The malicious code injected by the extensions can be activated under certain conditions.

When the conditions meet, the extensions can redirect users to specific sites, with some would be an affiliate link on legitimate site, or something malicious, such as a malware download site or a web page solely created for phishing.

Kaya discovered the malicious extensions during her routine threat hunting, in which she gathers visiting data to malicious sites that had a common URL pattern.

Rogue Chrome extension
The level of permissions requested by the extensions is high, allowing them to access a large amount of data from victims' browser. (Credit: Duo / Google Chrome)

Kaya discovered that the rogue extensions had little information about their true purpose, and all shared much the same source code.

However, their function names were replaced in order to appear different enough to pass through Google’s automated duplicate detection system.

This way, the developers of the extensions can publish a large volume of the rogue extensions which do the exact same thing, if not similar.

"Individually, I identified more than a dozen extensions that shared a pattern.
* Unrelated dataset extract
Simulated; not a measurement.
{"formula": "La2Ru2Ga3", "space_group": "P-1", "property": "surface energy and work function", "of": {"face": "(0 0 1)", "termination": "half a plane of Ga, with Ru at 1.41 Å beneath it as cut"}, "method": {"name": "r²SCAN on a slab", "program": "dft", "known_error": "In our r²SCAN tests, work functions were 0.2 eV too low on average and up to 0.7 (37 faces of 16 crystals), and five elements' mean surface energies within 21% of measurement; compounds' are untested."}, "notes": ["The surface stress is rough: in our test on one face of a metal, it went from 0.8 to 1.9 N/m with the mesh and the thickness.", "The cut leaves half of one plane on each side, and a face that ends in a whole plane can have very different values.", "The cut breaks 14.3 La–Ga (3.33 to 3.46 Å), 9.5 La–Ru (3.47 Å), 9.5 Ru–Ga (2.54 to 2.57 Å), 4.8 Ga–Ga (3.00 Å), 4.8 La–La (3.77 Å) and 4.8 Ru–Ru (3.04 Å) bonds per nm², for the two new faces together.", "The slab is bare and stoichiometric. A learned potential (PET-OMat) chose its cut and starting positions, from which r²SCAN relaxed it. A reconstruction may have been missed, and no other thickness was tried."], "values": {"surface_energy_J_per_m2": 1.2, "work_function_eV": 3.85, "tensile_surface_stress_averaged_over_directions_N_per_m": 1.4, "outer_atoms_move_out_from_slab_middle_A": {"Ga": -0.28}}, "structure": {"cell": {"a": 4.103, "b": 5.433, "c": 7.297, "alpha": 70.64, "beta": 75.35, "gamma": 70.74}, "sites": [["La", "2i", 0.3825, 0.5262, 0.7592], ["Ru", "2i", 0.3975, 0.0326, 0.2073], ["Ga", "1a", 0, 0, 0], ["Ga", "2i", 0.1333, 0.1508, 0.5591]], "relaxed_in": "r²SCAN", "starting_structure": "a calculated one from the Alexandria database", "slab": {"atoms": 28, "thickness_A": 13.6, "surface_cell": {"a": 5.43, "b": 8.21, "gamma": 70.6}}}, "ground_state": {"method": "r²SCAN", "program": "dft", "energy_above_hull_meV_per_atom": 50, "magnetic_order": "none"}, "notes_on_the_results": {"notes": ["Another cut of this face gives 1.16 J/m²."]}, "run_times": {"this_property": ["The learned potential PET-OMat, first guess at the structure, which DFT may not use (7 atoms): 11 s on 4 vCPUs (AMD EPYC).", "The learned potential PET-OMat, screening and relaxations of candidate slabs, 3 runs (at most 112 atoms): from 31 s (1 face) to 3.1 min (15 faces) on 16 vCPUs, summing to 4.7 min.", "r²SCAN relaxation in a fixed cell, 4 runs (cell with vacuum): from 30 s (14 atoms, 63 k-points, 6 steps) to 70 s (28 atoms, 35 k-points, 7 steps) on 16 vCPUs (AMD EPYC), summing to 3.7 min.", "r²SCAN single point, 8 runs: from 24 s (7 atoms, 1,400 k-points) to 61 s (28 atoms, 70 k-points, cell with vacuum) on 16 vCPUs, summing to 5.8 min.", "Together these used 3.8 vCPU-hours.", "These runs were for 4 cuts of its faces together."]}}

Upon contacting Duo, we were able to quickly fingerprint them using 'CRXcavator' database and discover the entire network," she said.

After reaching Google, the tech giant conducted its own investigation. Here, Google found even more extensions that shared the same pattern. Google quickly made all those rogue extensions disabled by default, and marking them as malware so users who have installed them would be prompted to immediately uninstall them.

Google also removed the 500+ Chrome rogue extensions from its official Web Store.